Ancient India as described by Megasthenês and Arrian/Frag. XXXIX.
Megasthenês gives the following account of these ants. Among the Derdai, a great tribe of Indians, who inhabit the mountains on the eastern borders,[2] there is an elevated plateau[3] about 3,000 stadia in circuit. Beneath the surface there are mines of gold, and here accordingly are found the ants which dig for that metal. They are not inferior in size to wild foxes. They run with amazing speed, and live by the produce of the chase. The time when they dig is winter.[4] They throw up heaps of earth, as moles doj at the mouth of the mines. The gold-dust has to be subjected to a little boiling. The people of the neighbourhood, coming secretly with beasts of burden, carry this off. If they came openly the ants would attack them, end pursue them if they fled, and would destroy both them and their cattle. So, to effect the robbery without being observed, they lay down in several different places pieces of the flesh of wild beasts, and when the ants are by this device dispersed they carry off the gold-dust. This they sell to any trader they meet with[5] while it is still in the state of ore, for the art of fusing metals is unknown to them.[6]
- ↑ See Ind. Ant. vol. IV. pp. 225 seqq. where cogent arguments are adduced to prove that the 'gold-digging ants' were originally neither, as the ancients supposed, real ants, nor, as so many eminent men of learning have supposed, larger animals mistaken for ants on account of their appearance and subterranean habits, but Tibetan miners, whose mode of life and dress was in the remotest antiquity exactly what they are at the present day.
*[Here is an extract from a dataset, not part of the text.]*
{"compound": "C10H10Cu3N4O12", "space_group": "P2_1/c", "method": "r²SCAN+rVV10", "electron effective mass m* (in-plane) [m_0]": 13, "DOS effective mass m_d* of the conduction band [m_0]": 4.7, "conduction-band effective DOS at 300 K [per cm³]": 2.6e+20, "energy of the next same-spin conduction band above the lowest conduction band [eV]": 0.00, "separation between E_c↑ and E_c↓ [eV]": 0.36, "hole effective mass m_p* [m_0]": 19}
{"compound": "C16H28N2O4", "space_group": "P-1", "method": "r²SCAN+rVV10", "hull distance [meV per atom]": 166, "cohesive energy [eV per atom]": 4.44, "mass per unit volume [g/cm^3]": 1.30}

- ↑ These are the Dardæ of Pliny, the Daradrai of Ptolemy, and the Daradas of Sanskṛit literature. "The Dards are not an extinct race. According to the accounts of modern travellers, they consist of several wild and predatory tribes dwelling among the mountains on the north-west frontier of Kâśmîr and by the banks of the Indus." Ind. Ant. loc. cit.
- ↑ The table-land of Chojotol, see Jour. R. Geog. Soc. vol. XXXIX. pp. 149 seqq.—Ed. Ind. Ant.
- ↑ "The miners of Thok-Jalung, in spite of the cold, prefer working in winter; and the number of their tents, which in summer amounts to three hundred, rises to nearly six hundred in winter. They prefer the winter, as the frozen soil then stands well, and is not likely to trouble them much by falling in."—Id.
- ↑ Τω τυκόντι τῶν ἐμπόρων. If the different reading τοῦ τυχόντος τοῖς ἐμπόροις be adopted, the rendering is, '"They dispose of it to merchants at any price."
- ↑ Cf. Herod. III. 102-105; Arrian, Anab. V. 4. 7; Ælian, Hist. Anim. III. 4; Clem. Alex. Pæd. II. p. 207; Tzetz. Chil. XII. 330-340; Plin. Hist. Nat. XI. 36, XXXIII. 21; Propert. III. 13. 5; Pomp. Mel. VII. 2; Isidor. Orig. XII. 3; Albert Mag. De Animal. T. VI. p. 678, ex subdititiis Alexandri epistolis; Anonym. De Monstris et Belluis, 269, ed. Berger de Xivroy; Philostratus, Vit. Apollon. VI. 1; and Heliodorus, Æth. X. 26, p. 495; also Gildemeister, Script. Arab. de reb. Ind. p. 220-221, and 120; Busbequius, Legationis Turcicæ Epist. IV. pp. 144, or Thaunus XXIV. 7, p. 809.—schwanbeck, p. 72.